The required output is the line that contains "cubic Co3SmB in" and every line after it, each written out exactly, up to the end of the entries.

-- DATASET EXCERPTS follows --

We ran r2SCAN+rVV10 on cesium tin fluoride (space group Pm-3m) and found that its net magnetic moment μ is 0.00 Bohr magnetons per atom. When Ni3Li2Si (space group P-3m1) is calculated with DFT (PBE), the net magnetic moment μ is 0.00 Bohr magnetons per atom. When Zr3CN2 (space group P-3m1) is calculated with DFT (PBEsol), the net magnetic moment μ is 0.00 Bohr magnetons per atom. When Sn2SeI2 (space group R-3m) is calculated with rev-vdW-DF2, the net magnetic moment μ is 0.00 Bohr magnetons per atom. We ran DFT (r2SCAN) on Na2GeWN4 (space group Pc) and found that its net magnetic moment μ is 0.00 Bohr magnetons per atom. We ran r2SCAN+rVV10 on BiSrS2Br (space group Pnma) and found that its net magnetic moment μ is 0.00 Bohr magnetons per atom. When HgPd2PtS4 (space group P21/c) is calculated with DFT (r2SCAN), the net magnetic moment μ is 0.00 Bohr magnetons per atom. We ran r2SCAN+U on cesium lithium molybdate (space group Pc) and found that its net magnetic moment μ is 0.00 Bohr magnetons per atom. When Co2CaB2 (space group Fddd) is calculated with DFT (r2SCAN), the net magnetic moment μ is 0.00 Bohr magnetons per atom. We ran rev-vdW-DF2 on PtBaBr4 (space group I4/mcm) and found that its net magnetic moment μ is 0.00 Bohr magnetons per atom. We ran hybrid DFT (HSE06) on RbInC2O6 (space group C2/c) and found that its net magnetic moment μ is 0.00 Bohr magnetons per atom. We ran DFT (r2SCAN) on Zn3Y2P4 (space group P6_3/mmc) and found that its net magnetic moment μ is 0.00 Bohr magnetons per atom. When MoMgB3 (space group Cmcm) is calculated with DFT (r2SCAN), the net magnetic moment μ is 0.00 Bohr magnetons per atom. We ran DFT (PBE) on ZnSr2P2 (space group P-6m2) and found that its net magnetic moment μ is 0.00 Bohr magnetons per atom. When HfAgTlTe3 (space group Cmc2_1) is calculated with DFT (r2SCAN), the net magnetic moment μ is 0.00 Bohr magnetons per atom. We ran DFT (PBEsol) on In7Nb2C (space group P-3m1) and found that its net magnetic moment μ is 0.00 Bohr magnetons per atom. We ran DFT (r2SCAN) on Sn2TlRh3 (space group P6/mmm) and found that its net magnetic moment μ is 0.00 Bohr magnetons per atom. We ran r2SCAN+rVV10 on Li2SbAsTe4 (space group Cm) and found that its net magnetic moment μ is 0.00 Bohr magnetons per atom. When danburite (CaSi2B2O8) is calculated with DFT (r2SCAN), the net magnetic moment μ is 0.00 Bohr magnetons per atom. We ran DFT (r2SCAN) on CaZnAl (space group Imma) and found that its net magnetic moment μ is 0.00 Bohr magnetons per atom. When LiBeH6B (space group C2) is calculated with DFT (r2SCAN), the net magnetic moment μ is 0.00 Bohr magnetons per atom. We ran BEEF-vdW on CoReP (space group Pnma) and found that its net magnetic moment μ is 0.00 Bohr magnetons per atom. When In4AuLi (space group P4/nbm) is calculated with DFT (r2SCAN), the net magnetic moment μ is 0.00 Bohr magnetons per atom. When W2CrB4 (space group Immm) is calculated with DFT (r2SCAN), the net magnetic moment μ is 0.00 Bohr magnetons per atom. We ran DFT (r2SCAN) on NaBiO3 (space group Cmcm) and found that its net magnetic moment μ is 0.00 Bohr magnetons per atom. We ran DFT (r2SCAN) on ZnMoO4 (space group P2/c) and found that its net magnetic moment μ is 0.00 Bohr magnetons per atom. We ran DFT (r2SCAN) on Sn3Y4Si (space group Amm2) and found that its net magnetic moment μ is 0.00 Bohr magnetons per atom. When As8O13 (space group Pmn2_1) is calculated with r2SCAN+D4, the net magnetic moment μ is 0.00 Bohr magnetons per atom. When BiAu2P2 (space group Cmcm) is calculated with DFT (r2SCAN), the net magnetic moment μ is 0.00 Bohr magnetons per atom. When Lu2Cd3Sn3 (space group R-3m) is calculated with r2SCAN+rVV10, the net magnetic moment μ is 0.00 Bohr magnetons per atom. We ran DFT (r2SCAN) on Ru3Ti4Hf (space group Im-3m) (remark: the magnetic order is undecided) and found that its net magnetic moment μ is 0.16 Bohr magnetons per atom. When Sb7As5O18 (space group Pc) is calculated with HSE06+D3, the net magnetic moment μ is 0.00 Bohr magnetons per atom.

First-principles data

* orthorhombic TaCo (space group Cmcm): r²SCAN ΔE<sub>f</sub> -0.14 eV per atom
* orthorhombic LaLuSe<sub>3</sub> (space group Pnma): r2SCAN+rVV10 ΔE<sub>f</sub> -2.21 eV per atom
* monoclinic Sc<sub>3</sub>Zr<sub>7</sub>W<sub>2</sub>N<sub>12</sub> (space group C2/m): r²SCAN ΔE<sub>f</sub> -1.71 eV per atom
* cubic Cs<sub>2</sub>InGaF<sub>6</sub> (space group Fm-3m): r²SCAN ΔE<sub>f</sub> -2.79 eV per atom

crystal  symmetry  case  method  remark  result  measured
orthorhombic intermetallic HfCu  Pmma  -  DFT-PBEsol  without LO-TO splitting  maximum zone-center phonon frequency (no LO-TO splitting) 178 cm⁻¹  -
Sc2Se2Te  Immm  at 1 GPa  PBEsol on HSE06 bands + SOC  -  directionally averaged electron mobility at 300 K 62.34 cm²/(V s); 300 K hole mobility μ_p, avg. over crystal directions 227.6 cm²/(V s)  -
In4Bi3Sb  P-43m  -  DFT-r2SCAN  metallic, and in good metals electrons carry most of the heat; the lattice part leaves out scattering by electrons, so may be too high  lattice thermal conductivity at 300 K, averaged over x, y and z 5.280 W m⁻¹ K⁻¹; mean κ_lat of the monoisotopic crystal at T = 300 K 5.283 W m⁻¹ K⁻¹  -
Ti4PdPt3Ge4  P-43m  -  PET-OMat-S (machine-learned potential)  -  bulk modulus K 151 GPa  -
hexagonal Zr2N2Te  P63/mmc  +1% biaxial strain in the (0001) plane  DFT-HSE06  -  lowest optical phonon frequency at Γ (imaginary shown as negative) 69.30 cm⁻¹  -
anti-ThCr2Si2-type Gd2BiO2  -  +1% uniaxial strain along [001], other dimensions held  DFT-PBEsol  without LO-TO splitting  maximum zone-center phonon frequency (no LO-TO splitting) 504 cm⁻¹  -
triclinic PtSe2I6  P-1  -  HSE06+D3(BJ)  doubtful  directional harmonic mean hole mass ⟨1/m_h*⟩⁻¹ 0.545 m_0  -
monoclinic Li2HgSiSSe3  Cm  -  DFT-PBEsol  doubtful  directional harmonic mean hole mass ⟨1/m_h*⟩⁻¹ 1.046 m_0  -
orthorhombic intermetallic TaW3Ni2  Fmm2  -  SevenNet-l3i5 (machine-learned potential)  -  lowest optical phonon frequency at Γ (imaginary shown as negative) 88.13 cm⁻¹  -
orthorhombic Ba2Zn4Bi3P (barium zinc bismuth phosphide)  C222  +1.5% biaxial strain in the (001) plane  DFT-PBEsol  -  volume 25.9 Å³ per atom  -
hexagonal intermetallic MgZrAg  P63/mmc  -  BLYP  -  volume 20.7 Å³ per atom  -
trigonal BeZnTe2 (beryllium zinc telluride)  P3m1  -  DFT-PBEsol  without LO-TO splitting  maximum zone-center phonon frequency (no LO-TO splitting) 465 cm⁻¹  -
orthorhombic intermetallic Ti2NbRhAl4  Pmmm  -  DFT-r2SCAN  -  volume 15.5 Å³ per atom  -
triclinic ordered Al0.5In1.5SSe2  P1  -  DFT-r2SCAN  -  volume 28.1 Å³ per atom  -
orthorhombic lithium tetrafluoroborate (LiBF4)  Cmcm  -  r2SCAN-L  doubtful: it includes the strain energy of another functional's geometry  ΔE_f -2.97 eV per atom  LiBF4 (P3121): formation enthalpy = -1838.4 kJ/mol (298 K)
hexagonal MgCuAs (magnesium copper arsenide)  P63/mmc  -  PET-OMAD-S (machine-learned potential)  without LO-TO splitting  maximum zone-center phonon frequency (no LO-TO splitting) 266 cm⁻¹  -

Computed values

Within DFT-PBE, Pb2WMoO8 (space group I-4) (+3% (100) biaxial strain) (remark: doubtful) is found to have a reciprocal of the direction-averaged inverse hole effective mass of 1.671 m0.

Computed values

orthorhombic CaIrCoSi$_2$ in F222, F222-type ordering; DFT (r2SCAN); density 7.294 g/cm³; mean distance to the nearest neighbour 2.452 Å; lattice constant a 5.624 Å; lattice constant b 9.950 Å; lattice constant c 16.96 Å
H8Fe3P2O12 in P21/c; CHGNet 0.3.0 (machine-learned potential); lowest optical phonon at the zone centre (negative if imaginary) 57.46 cm⁻¹
cubic Co3SmB in No. 221, on the lattice of SmRh3B; PBEsol+SOC; net magnetic moment 1.2 μB per atom
CuH in P63mc, +2.4% biaxial strain in the (0001) plane; DFT-PBEsol; hole mass (harmonic mean over directions) 0.431 m_e; energy relative to the unstrained cell 3.611 meV/atom; mean in-plane stress, positive in tension 3.161 GPa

r2SCAN run on indium tantalate (C2/m), ε_[010] = -0.75%, uniaxial finished: lowest optical phonon at the zone centre (negative if imaginary) = 72.22 cm⁻¹, mean electronic relative permittivity = 3.920, long-wavelength refractive index (mean over directions) = 1.980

Calculated properties

We ran SCAN on B1 HfN (external pressure of 6 GPa) and found that its average volume per atom is 11.1 Å³/atom. As measured, HfN (Fm-3m) at ambient pressure has a volume of 11.53 Å³/atom (diffraction).
When HfTi3Si4 in Pmmm (-0.5% biaxial strain parallel to (010)) is calculated with PET-MAD-S 1.6 (machine-learned potential), the average volume per atom is 15.2 Å³/atom.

-- DATASET EXCERPTS concluded --

> **RESPONSE BELOW**:
cubic Co3SmB in No. 221, on the lattice of SmRh3B; PBEsol+SOC; net magnetic moment 1.2 μB per atom
CuH in P63mc, +2.4% biaxial strain in the (0001) plane; DFT-PBEsol; hole mass (harmonic mean over directions) 0.431 m_e; energy relative to the unstrained cell 3.611 meV/atom; mean in-plane stress, positive in tension 3.161 GPa

r2SCAN run on indium tantalate (C2/m), ε_[010] = -0.75%, uniaxial finished: lowest optical phonon at the zone centre (negative if imaginary) = 72.22 cm⁻¹, mean electronic relative permittivity = 3.920, long-wavelength refractive index (mean over directions) = 1.980

Calculated properties

We ran SCAN on B1 HfN (external pressure of 6 GPa) and found that its average volume per atom is 11.1 Å³/atom. As measured, HfN (Fm-3m) at ambient pressure has a volume of 11.53 Å³/atom (diffraction).
When HfTi3Si4 in Pmmm (-0.5% biaxial strain parallel to (010)) is calculated with PET-MAD-S 1.6 (machine-learned potential), the average volume per atom is 15.2 Å³/atom.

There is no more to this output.